The two prognosticators' cuts were roughly similar. Morgan Stanley's Keith Weiss now feels HubSpot stock is worth $378 per share, down from his previous estimation of $405. His peer J. Derrick Wood at Cowen reduced his level to $390 from the preceding $415.
Neither analyst is willing to throw in the towel on HubSpot, though, as both have maintained their buy recommendations on the company.
This is due in part to the fact that major headwinds facing HubSpot are not of its making. In his latest analysis, Wood feels that the company will report a third quarter broadly in line with expectations. However, his research indicates that marketing budgets throughout HubSpot's customer base might have a deleterious effect on near-term fundamentals.
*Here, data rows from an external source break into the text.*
* Hg2Zn3SeTe4 [Imm2]: PBE+D3 (remark: doubtful: it includes the strain energy of another functional's geometry) E_form -0.21 eV per atom
* Zn4SSeTe2 [Pm, #6]: PET-OMat-S (machine-learned potential) E_form -0.59 eV per atom
* PbSb2O6-type CaSb2O6: r²SCAN E_form -2.07 eV per atom
* LiCuS [P42/mmc]: PET-OMat-S (machine-learned potential) E_form -0.72 eV per atom
* WMoS4 [Pm, #6]: LDA (remark: doubtful: it includes the strain energy of another functional's geometry) E_form -1.05 eV per atom
* Al2InGa3P6 [Cm]: PET-MAD-S 1.6 (machine-learned potential) E_form -0.38 eV per atom
* Pb5S4Se [R-3m]: MS2 (remark: doubtful: it includes the strain energy of another functional's geometry) E_form -0.54 eV per atom
* Ti2NbTa2C5 [C2/m, #12]: PET-OMat-S (machine-learned potential) E_form -0.76 eV per atom
* MgZnO2 [I41/amd]: PBE (remark: doubtful: it includes the strain energy of another functional's geometry) E_form -1.98 eV per atom
* NaSbTe2 [R-3m, #166]: PBEsol E_form -0.44 eV per atom
* epsilon-Ag3Sn [Pmmn, #59]: PBE+D3(BJ) (remark: doubtful: it includes the strain energy of another functional's geometry) E_form -0.04 eV per atom [observed: formation enthalpy -18.8 kJ/mol (extrapolated from measurements at 327 to 427 K, at 298 K, by electromotive force measurements)]
* Pb2Ge2Se2STe3 [Cm, #8]: optB88-vdW (remark: doubtful: it includes the strain energy of another functional's geometry) E_form -0.14 eV per atom
* MgZnSnGeO6 [R3]: PBEsol E_form -1.94 eV per atom
* PbTiCl3I3 [P3, #143]: LDA E_form -1.35 eV per atom
* Si2CSn [Cm, #8]: r²SCAN E_form 0.46 eV per atom
* Sn2Si3Ge5 [Imm2, #44]: LDA (remark: doubtful: it includes the strain energy of another functional's geometry) E_form 0.05 eV per atom
* HgPSe3 [C2/c, #15], two-dimensional structure, layer number N = 1: r2SCAN+D3(BJ) E_form -0.12 eV per atom
* AlGaO3 [R3c]: r²SCAN (remark: doubtful: it includes the strain energy of another functional's geometry) E_form -2.73 eV per atom
* TiNb5Cr2C4 [Pm]: r²SCAN (remark: doubtful: it includes the strain energy of another functional's geometry) E_form -0.44 eV per atom
* SnSiO4 [P21, #4]: PBE E_form -1.97 eV per atom
* Tl3GeF7 [P4/mbm, #127]: RPBE (remark: doubtful: it includes the strain energy of another functional's geometry) E_form -2.11 eV per atom
* AuCuIn [Cmcm]: PBE+D3(BJ) (remark: doubtful: it includes the strain energy of another functional's geometry) E_form -0.05 eV per atom
* Na3AgO2 [R-3c, #167]: MACE-MPA-0 (machine-learned potential) E_form -1.05 eV per atom
* wurtzite InSb [P63mc, #186]: r2SCAN+D3(BJ) (remark: doubtful: it includes the strain energy of another functional's geometry) E_form -0.20 eV per atom [observed: InSb (F-43m): formation enthalpy -31 kJ/mol, or -0.16 eV/atom (298 K, thermochemical tables)]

Also on Wednesday, HubSpot announced the date for the release of Q3 results. These will be divulged after market hours on Wednesday, Nov. 2.
Analysts like Weiss and Wood continue to believe that the specialty tech company will post top- and bottom-line growth. Collectively, they are modeling just over $425 billion for the period on the top line, which would mean a 25% year-over-year improvement. Meanwhile, per-share net profit is expected to rise incrementally, by 2% to $0.51.